» **Work to complete**: Out of the data below, copy every line with the string "hexagonal".

» **Records for this exercise**:

━━━━━━━━━━━━━━━━━━━━

First-principles data

Calculations on a neutral N vacancy (site 6 of 6) in YSc4InN6 in P3m1 (36-atom cell, chemical potentials of the pure elements) with r2SCAN meta-GGA yield a defect formation energy of 2.2 eV.
With r2SCAN-L, we obtain for a neutral Sc vacancy (next to 2 Se) in Sc6Te2Se in C2/m (27-atom cell, chemical potentials of the pure elements) (remark: doubtful: it includes the strain energy of another functional's geometry) a defect formation energy of 0.5 eV.
With GGA-PBEsol, we obtain for Ge incorporated on the Al sublattice (site 1 of 2) in In2Ga3Al2P7 in R3m (16.7% Ge doping) (remark: doubtful) a net spin moment of the cell of 0.250 μB and a largest spin moment on one atom of 0.037 μB.
With MGGAC, we obtain for the (0 0 1) facet of La2IrRhB2N2 in P-4m2 (t_film = 22.5 Å) a work function of 1.7 eV.
Calculations on InGa2Te4 in I-42m with PET-OMAD-S (machine-learned potential) (remark: doubtful: it relaxed to a cell whose proportions differ from the given one's by over 8%) yield a bulk modulus of 24 GPa.
With GGA-PBEsol, we obtain for the (0 0 1) facet of SrPd4Si2 in P4_2/mnm (t_film = 5.6 Å) a density of states within about 0.2 eV of the Fermi level of 0.395 states/eV per atom.
With r2SCAN meta-GGA, we obtain for Si incorporated on the N sublattice (site 3 of 7) in Sc3In2Ga2N7 in R3m (4.76% Si doping) a lattice constant a of 3.216 Å, a lattice constant c of 54.36 Å, a mean distance from the doped site to its 6 nearest neighbours of 2.564 Å and a change in volume per atom of 4.725 %.
With r2SCAN meta-GGA, we obtain for the (1 0 1) facet of NaAlH4 in I4_1/a (t_film = 13.5 Å) an ionization energy of 5.9 eV.
Calculations on HfGeO4 in P-42_1m with DFT-LDA yield a computed smallest direct gap of 2.331 eV.
Calculations on a neutral Se antisite on the Te site (site 1 of 2) in ordered HfS0.25Se1.25Te0.5 in P3m1 (36 atoms per supercell) with rev-vdW-DF2 yield a density of states within about 0.4 eV of the Fermi level of 0.204 states/eV per atom.
Calculations on NiAu6Cu5 in Immm with GGA-PBEsol yield an elastic Debye temperature of 221.4 K.
Calculations on Ge incorporated on the Al sublattice in PdNi4AlP in P4/mmm (1 out of 4) with r2SCAN+SOC yield a substitution energy of 1.3 eV.
With HSE06+D3(BJ), we obtain for SeS in P1 a computed widest gap near the Fermi level of 1.943 eV and a computed gap between filled and empty levels of 1.943 eV.
Calculations on Na9TaV2Te12 in P3m1 with r2SCAN meta-GGA (remark: doubtful: the cell and its end members may not have kept one structure) yield an energy of mixing from Na3VTe4 and Na3TaTe4 in the I-43m structure of 0.883 meV/atom.
With r2SCAN meta-GGA, we obtain for the (100) surface of Pu2Pt2In in P4/mbm (11.3 Å film) (remark: not the ground state) a density of states within about 0.2 eV of the Fermi level of 1.092 states/eV per atom, a spin polarisation near the Fermi level of 56.17 % and a largest spin moment on one atom of 5.382 μB.
Calculations on W incorporated on the Mo sublattice (site 2 of 3) in TiMo3Ga2C2 in P3m1 (1 out of 12) with HSE06 hybrid DFT yield a density of states within about 0.4 eV of the Fermi level of 0.343 states/eV per atom.
With GAM, we obtain for Cl incorporated on the S sublattice (site 1 of 3) in La3NiInS7 in P6_3 (1 out of 14) (remark: not the ground state; doubtful: it includes the strain energy of another functional's geometry) a substitution energy of -0.6 eV.
With WC, we obtain for the (1 0 0) facet of Ru2PtCuAl2 in Cmmm (t_film = 8.3 Å) a density of states within about 0.2 eV of the Fermi level of 1.011 states/eV per atom.
Calculations on Sr4SnPbS6 in C2 with HSE06 hybrid DFT yield a median energy of the optical transitions of 5.290 eV.
Calculations on an atomically thin sheet of VCl3 in P-31m (2 layers thick) with rVV10 yield a net moment of 0.5 μB/atom.
With r2SCAN meta-GGA, we obtain for the (0 0 1) facet of Au2Ag3 in C2/m (t_film = 4.5 Å) a computed band gap of 0.0 eV.
Calculations on a (11-20) surface slab of SrCu3 (around 10 Å in thickness) with vdW-DF2 yield a work function of 3.7 eV.
Calculations on CuHgSeBr in Pmma with GGA-PBEsol yield a computed widest gap near the Fermi level of 0.530 eV and a computed gap between filled and empty levels of 0.530 eV.
With HSE06 hybrid DFT, we obtain for Zr2Al in Cmcm a volume of 20 Å³/atom.
Calculations on Sr8BiSb2AsBr4 in Pm with GGA-PBEsol yield a mean electron mass of 0.20 m_e.
Calculations on a neutral Sc antisite on the Pd site (site 3 of 5) in ScPd14Ag in P4/mmm (32-atom cell, chemical potentials of the pure elements) with r2SCAN meta-GGA yield a defect formation energy of -3.5 eV.
With HSE06 hybrid DFT, we obtain for the (1 1 0) facet of CaRu2Ga3 in Cmcm (t_film = 18.1 Å) (remark: doubtful: it includes the strain energy of another functional's geometry) a surface energy of 1.4 J/m2.
With HSE06 hybrid DFT, we obtain for the (11-20) surface of KNaHg2Br6 in R-3 (14.2 Å film) an ionization energy of 7.4 eV.
Calculations on the (1 0 0) facet of ordered In0.5Ga0.5S in P2_1/m (t_film = 12.7 Å) with PET-OMat-S (machine-learned potential) yield a surface energy of 0.1 J/m2.
With r2SCAN meta-GGA, we obtain for the (1 0 0) facet of Pt2Au in I4/mmm (t_film = 7.0 Å) a surface energy of 1.6 J/m2.
With optB86b-vdW, we obtain for Ru incorporated on the Ti sublattice in tetragonal perovskite PbTiO3 (1 out of 8) (remark: doubtful: it includes the strain energy of another functional's geometry) a substitution energy of 7.1 eV.
With r2SCAN+SOC, we obtain for NaPrTiO4 in P4/nmm a density of states within about 0.4 eV of the Fermi level of 0.406 states/eV per atom, a largest spin moment on one atom of 1.829 μB and a largest orbital moment on one atom, in size of 0.686 μB.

Calculated properties

Sr$_{2}$CoO$_{2}$Cl$_{2}$ (space group I4/mmm) by HSE12 -> highest spin magnetic moment among all atomic sites 2.669 Bohr magnetons
BaMnP2Se8 (space group P-3), (10-10) surface, 5.3 Å film by PBEsol -> highest spin magnetic moment among all atomic sites 3.490 Bohr magnetons
ramsdellite TiO2 (space group Pnma), W substituting for Ti, 1 in 8 by HSE06 (remark: doubtful: differences from other cells or methods may come from unequal k-meshes, smearings or other settings) -> highest spin magnetic moment among all atomic sites 0.863 Bohr magnetons
(11$\bar{2}$0)-oriented PdNiF$_{6}$ surface (space group R$\bar{3}$), t$_{film}$ = 7.4 Å by HISS -> highest spin magnetic moment among all atomic sites 1.815 Bohr magnetons
cubic CuRh$_{2}$O$_{4}$ by HISS -> highest spin magnetic moment among all atomic sites 0.828 Bohr magnetons [observed: CuRh2O4 (I41/amd): ordered moment 0.56 μB (for Cu, reduced by quantum fluctuations, at 4 K, by neutron diffraction, on a powder)]
rhombohedral BiFeO3 (space group R3c) by MS0 -> highest spin magnetic moment among all atomic sites 3.983 Bohr magnetons [observed: ordered moment 3.8 μB (for Fe, approximate)]
CaMoSiO5 (space group C2/c) by PBEsol (remark: doubtful: the moment doesn't fit the electron count, so bands are partly filled on this k-mesh) -> highest spin magnetic moment among all atomic sites 0.934 Bohr magnetons
tantala (space group Pmmn), Cr on the Ta site (CrTa), 12.5% Cr substitution by PBEsol (remark: doubtful: differences from other cells or methods may come from unequal k-meshes, smearings or other settings) -> highest spin magnetic moment among all atomic sites 0.821 Bohr magnetons
potassium manganese trifluoride (space group P2$_{1}$/m) by HSEsol (remark: not the ground state) -> highest spin magnetic moment among all atomic sites 4.446 Bohr magnetons [observed: KMnF3 (Pnma): ordered moment 4.8 μB (for Mn, 10 K, neutron powder diffraction)]
monoclinic wolframite scandium niobate, Ba on the Nb site (BaNb), 1 out of 4 by PBEsol -> highest spin magnetic moment among all atomic sites 0.444 Bohr magnetons
(100)-oriented Cs$_{2}$VF$_{4}$ surface (space group I4/mmm), t$_{film}$ = 6.3 Å by r2SCAN (remark: not the ground state) -> highest spin magnetic moment among all atomic sites 2.416 Bohr magnetons
(010)-oriented NaMn$_{3}$O$_{6}$ surface (space group C2/m), t$_{film}$ = 8.4 Å by SOGGA -> highest spin magnetic moment among all atomic sites 3.522 Bohr magnetons
VNbW$_{2}$O$_{10}$ (space group P4mm) by r2SCAN+D3(BJ) -> highest spin magnetic moment among all atomic sites 0.681 Bohr magnetons
CaGa$_{4}$O$_{7}$ (space group C2/c), Ru on the Ga site (RuGa) (site 2 of 2), 1 out of 16 by r2SCAN (remark: doubtful: differences from other cells or methods may come from unequal k-meshes, smearings or other settings) -> highest spin magnetic moment among all atomic sites 0.603 Bohr magnetons
BaV$_{3}$O$_{8}$ (space group P2$_{1}$/m) by r2SCAN+rVV10 -> highest spin magnetic moment among all atomic sites 0.702 Bohr magnetons
InMnGaF6 (space group P312), (11-20) surface, 5.4 Å film by r2SCAN -> highest spin magnetic moment among all atomic sites 4.308 Bohr magnetons
PtS (space group P42/mmc), V substituting for Pt, 1 in 16 by r2SCAN -> highest spin magnetic moment among all atomic sites 2.505 Bohr magnetons
NiTaO$_{4}$ (space group I4$_{1}$md) by HSE06 -> highest spin magnetic moment among all atomic sites 1.034 Bohr magnetons
VPt$_{2}$S$_{3}$Se$_{3}$ (space group Cm), ultrathin sheet, 2L by TASK -> highest spin magnetic moment among all atomic sites 1.602 Bohr magnetons
KNaRu2O6 (space group C2/c), (001) surface, 6.8 Å film by PBEsol (remark: not the ground state) -> highest spin magnetic moment among all atomic sites 0.375 Bohr magnetons
(11$\bar{2}$0)-oriented NiPtO$_{3}$ surface (space group R$\bar{3}$), t$_{film}$ = 7.7 Å by r2SCAN (remark: not the ground state) -> highest spin magnetic moment among all atomic sites 1.583 Bohr magnetons
ScVO3 (space group R-3) by HISS -> highest spin magnetic moment among all atomic sites 1.676 Bohr magnetons
ilmenite nickel(II) titanate by Hartree-Fock (remark: not the ground state) -> highest spin magnetic moment among all atomic sites 1.897 Bohr magnetons [observed: ordered moment 2.2 μB (trigonal, for Ni, 4.2 K)]
HoH2O2Cl (space group P21/m) by HLE17 -> highest spin magnetic moment among all atomic sites 3.719 Bohr magnetons
RbGeVCl6 (space group P312), (11-20) surface, 6.5 Å film by PBEsol -> highest spin magnetic moment among all atomic sites 1.671 Bohr magnetons
CrSbSe3 (space group Pnma) by LDA -> highest spin magnetic moment among all atomic sites 3.339 Bohr magnetons
(001)-oriented MnSe$_{2}$O$_{5}$ surface (space group C2/c), t$_{film}$ = 12.7 Å by r2SCAN+rVV10 -> highest spin magnetic moment among all atomic sites 4.414 Bohr magnetons
Ba$_{2}$OsHO$_{6}$ (space group Cm) by PBEsol (remark: not the ground state; doubtful: the moment doesn't fit the electron count, so bands are partly filled on this k-mesh) -> highest spin magnetic moment among all atomic sites 0.397 Bohr magnetons
HgMnO$_{3}$ (space group R$\bar{3}$) by HLE17 -> highest spin magnetic moment among all atomic sites 3.053 Bohr magnetons
ErSCl (space group Pmmn), ultrathin sheet, 1-layer-thick film by r2SCAN+D3(BJ) -> highest spin magnetic moment among all atomic sites 2.882 Bohr magnetons
(100)-oriented FeCoHfSi$_{2}$ surface (space group I$\bar{4}$m2), t$_{film}$ = 3.8 Å by HISS -> highest spin magnetic moment among all atomic sites 2.943 Bohr magnetons
(11$\bar{2}$0)-oriented La$_{2}$RuAlO$_{6}$ surface (space group R$\bar{3}$), t$_{film}$ = 5.5 Å by r2SCAN -> highest spin magnetic moment among all atomic sites 1.807 Bohr magnetons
Calculated properties

crystal & space group & system & theory & remark & result & measured \\
\hline
anti-CdI2-type tantalum hemicarbide & - & - & r2SCAN+SOC & - & electronic DOS in a window of about ±0.2 eV centered on the Fermi energy 0.201 states/eV per atom & - \\
K2GeH6 & P-3m1 & - & DD-RSH-CAM & - & computed band gap 2.93 eV & - \\
triclinic Ta$_{5}$Nb$_{3}$AlGaGe$_{2}$ & No. 1 & - & PET-MAD-S 1.6 (machine-learned potential) & - & cell volume per atom 16.8 Å3/atom & - \\
half-Heusler LiAlSn & - & - & r²SCAN & - & conduction-band effective mass 0.28 m_e & - \\
WNi3 & I4/mmm & - & SevenNet-l3i5 (machine-learned potential) & - & cell volume per atom 12.0 Å3/atom & - \\
orthorhombic TaPd$_{5}$ & No. 65 & - & PBEsol+DMFT & - & computed band gap 0.00 eV & - \\
cubic RhCuAs & No. 216 & - & PET-OMat-S (machine-learned potential) & - & cell volume per atom 15.6 Å3/atom & - \\
monoclinic Cu$_{2}$HgGeSSe$_{3}$ & No. 8 & - & PET-MAD-S 1.6 (machine-learned potential) & - & cell volume per atom 22.4 Å3/atom & - \\
Sr2ZrTiO6 & C2/m & -0.8% biaxial strain in the (001) plane & r²SCAN & - & min. optical phonon freq. at Γ (imag. as negative) 66.72 cm⁻¹; average ε$_{∞}$ 4.837; direction-averaged n(0) 2.199 & - \\
orthorhombic Sc$_{2}$NiSb & No. 38 & - & AM05 & - & computed band gap 0.00 eV & - \\
rhombohedral PdNiBr$_{6}$ & No. 148 & - & HSE & not the ground state & net magnetization 0.25 Bohr magnetons per atom & - \\
HgI & I4/mmm & - & rVV10 & without LO-TO splitting & highest Γ-point phonon frequency 192 cm⁻¹ & highest zone-centre phonon 194 cm⁻¹ (Raman and infrared spectroscopy) \\
N2O & Pnma & at 4 GPa & HSE06+D3 & - & computed band gap 7.35 eV & - \\
rhombohedral AlSiS & No. 166 & - & PBEsol on HSE06 bands with spin–orbit coupling & - & μ$_{n}$ (directional avg., T = 300 K) 61.54 cm²/(V s); mobility of electrons within the basal plane at T = 300 K 68.05 cm²/(V s); average electron mobility in the strained plane at 300 K 68.05 cm²/(V s); μ$_{h}$ (300 K, directional average) 96.22 cm²/(V s); μ$_{h}$ (⊥ c, 300 K) 144.3 cm²/(V s); c-axis hole mobility at 300 K 0.000 cm²/(V s) & - \\
orthorhombic InAlPAs & No. 25 & keeping the InGaPAs lattice & r²SCAN & - & computed direct gap E$_{g}$,dir 1.561 eV & - \\
trigonal Sc$_{5}$FeTe$_{6}$ & No. 162 & - & HSE & - & enthalpy of formation -1.18 eV atom⁻¹ & - \\
cubic NaAg$_{3}$TiSe$_{4}$ & No. 215 & - & LDA & - & computed direct gap E$_{g}$,dir 1.676 eV & - \\
orthorhombic Nb$_{11}$Ru & No. 71 & - & r²SCAN & - & computed band gap 0.00 eV & - \\
4H-silicon carbide & - & initial space group P63mc & RPA@r2SCAN & - & enthalpy of formation -0.34 eV atom⁻¹ & formation enthalpy -66.6 kJ/mol (4H) \\
rhombohedral LiMgH$_{3}$ & No. 161 & strained +2.25% in shear between [11$\bar{2}$0] and [1$\bar{1}$00] & r²SCAN & - & computed band gap 4.64 eV & - \\
tetragonal Li$_{2}$CdSnS$_{4}$ & No. 121 & (001) biaxial strain, ε = -1.5% & PBEsol+D3(BJ) & - & energy relative to the unstrained structure 1.701 meV atom⁻¹; mean in-plane normal stress in the tension-positive convention -0.833 GPa & - \\
tetragonal BaLaNiO$_{4}$ & No. 107 & - & GGA-PBEsol & - & electronic DOS in a window of about ±0.2 eV centered on the Fermi energy 0.168 states/eV per atom; G$_{VRH}$ 63.69 GPa; isotropic Young's modulus in the Voigt–Reuss–Hill (VRH) scheme 166.8 GPa; C11 234.7 GPa; C12 97.51 GPa; C13 100.2 GPa & - \\
TiNbP2 & P-3m1 & on the lattice of TiWP2 & SOGGA & - & electronic DOS in a window of about ±0.2 eV centered on the Fermi energy 0.620 states/eV per atom; ⟨v$_{F}$⟩ 3.625 10⁵ m/s & - \\
cubic Pd$_{7}$Ni & No. 225 & - & optB86b-vdW+SOC & - & net magnetization 0.33 Bohr magnetons per atom & - \\
tetragonal Sr$_{2}$CaSnO & No. 123 & - & B1WC & - & cell volume per atom 25.0 Å3/atom & - \\
SrLaNi2N2 & P-4m2 & - & vdW-DF-cx & - & computed band gap 0.00 eV & - \\
hexagonal CeCuGe & No. 194 & (0001) biaxial strain, ε = +1.6% & PET-OMat-S (machine-learned potential) & without LO-TO splitting & highest Γ-point phonon frequency 210 cm⁻¹ & - \\
rhombohedral CaPbSe$_{2}$ & No. 166 & - & GGA-PBEsol & doubtful & ε$_{s}$ 26.2 & - \\
rhombohedral Pb$_{2}$Cd$_{2}$S$_{3}$Se & No. 166 & - & AK13 & - & reciprocal of the direction-averaged inverse hole effective mass 0.544 m_e & - \\
tetragonal Sc$_{2}$AuIn & No. 123 & pressurized to 1 GPa & r2SCAN-L & doubtful & ⟨v$_{F}$⟩ 3.372 10⁵ m/s & - \\
calcite-type cadmium carbonate & - & pressurized to 1.5 GPa & HSE & - & computed band gap 4.54 eV & - \\
WC-type molybdenum phosphide & - & strained +2.25% in shear between [11$\bar{2}$0] and [1$\bar{1}$00] & HSE & - & computed band gap 0.00 eV & unstrained MoP (P-6m2): band gap 0 eV (a metal, no gap) \\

r²SCAN with HSE06's shift gives amorphous (Al2O3)0.62(Y2O3)0.38 (remark: a learned potential made the glass) a calculated Tauc gap energy ET of 5.62 eV and a RI at 633 nm of 1.803.
r²SCAN with HSE06's shift predicts that amorphous Ge38Sb23Se39 (remark: a learned potential made the glass; this method failed a lab check: Tauc gap, between like materials) has a calculated Tauc gap energy ET of 0.766 eV.
r²SCAN with HSE06's shift predicts that amorphous Hf0.74Mg0.19Al0.07O0.744N0.687 (remark: a learned potential made the glass) has a calculated Tauc gap energy ET of 3.44 eV and a RI at 633 nm of 2.355.
r²SCAN with HSE06's shift gives amorphous 56.2Al2O3·20.3SiO2·12.5TiO2·10.9HfO2 (remark: a learned potential made the glass) a calculated Tauc gap energy ET of 3.98 eV and a RI at 633 nm of 1.750.
r²SCAN with HSE06's shift predicts that amorphous Ge44As21Te35 (remark: a learned potential made the glass; this method failed a lab check: Tauc gap, between like materials) has a calculated Tauc gap energy ET of 0.416 eV.
r²SCAN with HSE06's shift predicts that amorphous 29.4Al2O3·52.9HfO2·17.6Ta2O5 (remark: a learned potential made the glass) has a calculated Tauc gap energy ET of 4.90 eV and a RI at 633 nm of 1.977.
r²SCAN with HSE06's shift gives amorphous 75ZnO·14WO3·11SnO2 (remark: a learned potential made the glass) a calculated Tauc gap energy ET of 3.21 eV and a RI at 633 nm of 2.063.
r²SCAN with HSE06's shift gives amorphous Ge41Si27Te32 (remark: a learned potential made the glass; this method failed a lab check: Tauc gap, between like materials) a calculated Tauc gap energy ET of 0.499 eV.
r²SCAN with HSE06's shift gives amorphous 77.3TiO2·18.4Nb2O5·4.3Ta2O5 (remark: a learned potential made the glass) a calculated Tauc gap energy ET of 4.05 eV and a RI at 633 nm of 2.358.
r²SCAN with HSE06's shift predicts that amorphous Nb61Ta39 oxide (remark: a learned potential made the glass) has a calculated Tauc gap energy ET of 4.28 eV.
r²SCAN with HSE06's shift predicts that amorphous 32.9In2O3·37.8ZnO·22.4WO3·7Ga2O3 (remark: a learned potential made the glass) has a calculated Tauc gap energy ET of 3.19 eV and a RI at 633 nm of 2.067.
r²SCAN with HSE06's shift gives amorphous Hf0.94Al0.06O1.29N0.453 (remark: a learned potential made the glass) a calculated Tauc gap energy ET of 3.88 eV and a RI at 633 nm of 2.267.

First-principles data

When ScAm2NbO7 [Imma] is calculated with r²SCAN, the n-type DOS effective mass is 7.9 m_0, the effective conduction band density of states (300 K) is 5.6e+20 cm^-3, the energy offset of the next same-spin conduction band is 0.00 eV, the ΔE from CBM to opposite-spin CBM is 0.90 eV, the mh* is 2.0 m_0 and the m*_DOS,h is 1.3 m_0.

We ran r²SCAN on Li4PtTiO6 [C2] and found that its n-type DOS effective mass is 12 m_0, its effective conduction band density of states (300 K) is 1.1e+21 cm^-3, its energy of the next conduction band above the lowest one is 0.01 eV, its mh* is 3.4 m_0, its m*_DOS,h is 3.6 m_0 and its Nv at 300 K is 1.7e+20 cm^-3.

| compound | space group | method | B_0 [GPa] |
|---|---|---|---|
| Y2TeH4 | R-3m | PBEsol | 81 |
| CsTaOBrCl3 | P1 | PBEsol | 10 |
| Rb3ZnF6 | P-1 | PET-MAD-S 1.6 (machine-learned potential) | 38 |
| cobalt carbodiimide (CoCN2) | R-3m | PET-OMat-S (machine-learned potential) | 154 |
| Cu2GeSSe2 | Imm2 | PBEsol | 75 |
| ScZrRhCu | F-43m | PET-OMAD-S (machine-learned potential) | 130 |
| V5Au | Cmmm | PET-MAD-S 1.6 (machine-learned potential) | 173 |
| CaPbScIn | F-43m | HSE06 | 49 |
| Cd4Sb3AsBr4 | Cm | rVV10 | 19 |
| Al2SnGeSe3S | Cm | PET-MAD-S 1.6 (machine-learned potential) | 33 |
| Ir2Si3 | P-3m1 | HSE06 | 231 |
| Mg2Zn3S3Te2 | R3m | PET-OMAD-S (machine-learned potential) | 53 |
| MnNi7 | Fm-3m | HSE06 | 161 |
| CaLa2O4 | Fd-3m | PBEsol | 96 |
| TaMo4N5 | Amm2 | MACE-MPA-0 (machine-learned potential) | 407 |
| Cd4ZnS5 | I-4m2 | SevenNet-l3i5 (machine-learned potential) | 56 |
Simulation summary

DFT (r2SCAN) gives the Cr_W defect in orthorhombic ditungsten carbide (1 in 16) a density of electronic states g(E) within roughly 0.4 eV on either side of the Fermi level of 0.500 states/eV per atom. MS1 predicts that the AuGe2Zr2(100) surface in P4/mbm (13.6 Å film) has an electron work function of 3.48 eV.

HSE06 gives TiNb2C (space group P63/mmc) a N(E) within ~0.2 eV of E_F of 0.823 states/eV per atom.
First-principles data

At the r2SCAN level, an O atom (neighbours Zn at 1.87 Å (which has 4 O), In at 2.08 Å (5 O), In at 2.16 Å (6 O), Zn at 2.32 Å (4 O); 2.36 Å from the defect) at an O vacancy holding two H (charge +1; as two H on metals; the missing O was bonded to 2 In, 1 Ga and 1 Zn; nearest metals Ga at 2.1 Å, In at 2.2 Å, Zn at 2.3 Å, In at 2.5 Å and Zn at 3.2 Å) in non-crystalline InGaZnO4 (remark: a learned potential made the glass; the structure isn't a minimum in HSE06; this form is never the stable one in HSE06) shows an atomic s spin population ρ_s in the PAW sphere of 0.006 electrons and a p contribution to the atom's net spin in its projector augmented-wave (PAW) sphere of 0.159 electrons.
Simulation summary

Formula	Symmetry	Functional	Result
tetragonal Ga4N2PSb	P-4m2, tetragonal	r2SCAN	lowest optical phonon frequency at Γ (imaginary shown as negative) 53.85 cm-1
hexagonal Cu4Ge2Zr3	P-62m, hexagonal	r2SCAN	cell parameter a 6.405 angstrom; length of lattice vector c 4.006 angstrom; density ρ 7.853 g/cc; mean NN distance 2.538 angstrom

━━━━━━━━━━━━━━━━━━━━

» **Expected answer**:
hexagonal CeCuGe & No. 194 & (0001) biaxial strain, ε = +1.6% & PET-OMat-S (machine-learned potential) & without LO-TO splitting & highest Γ-point phonon frequency 210 cm⁻¹ & - \\
hexagonal Cu4Ge2Zr3	P-62m, hexagonal	r2SCAN	cell parameter a 6.405 angstrom; length of lattice vector c 4.006 angstrom; density ρ 7.853 g/cc; mean NN distance 2.538 angstrom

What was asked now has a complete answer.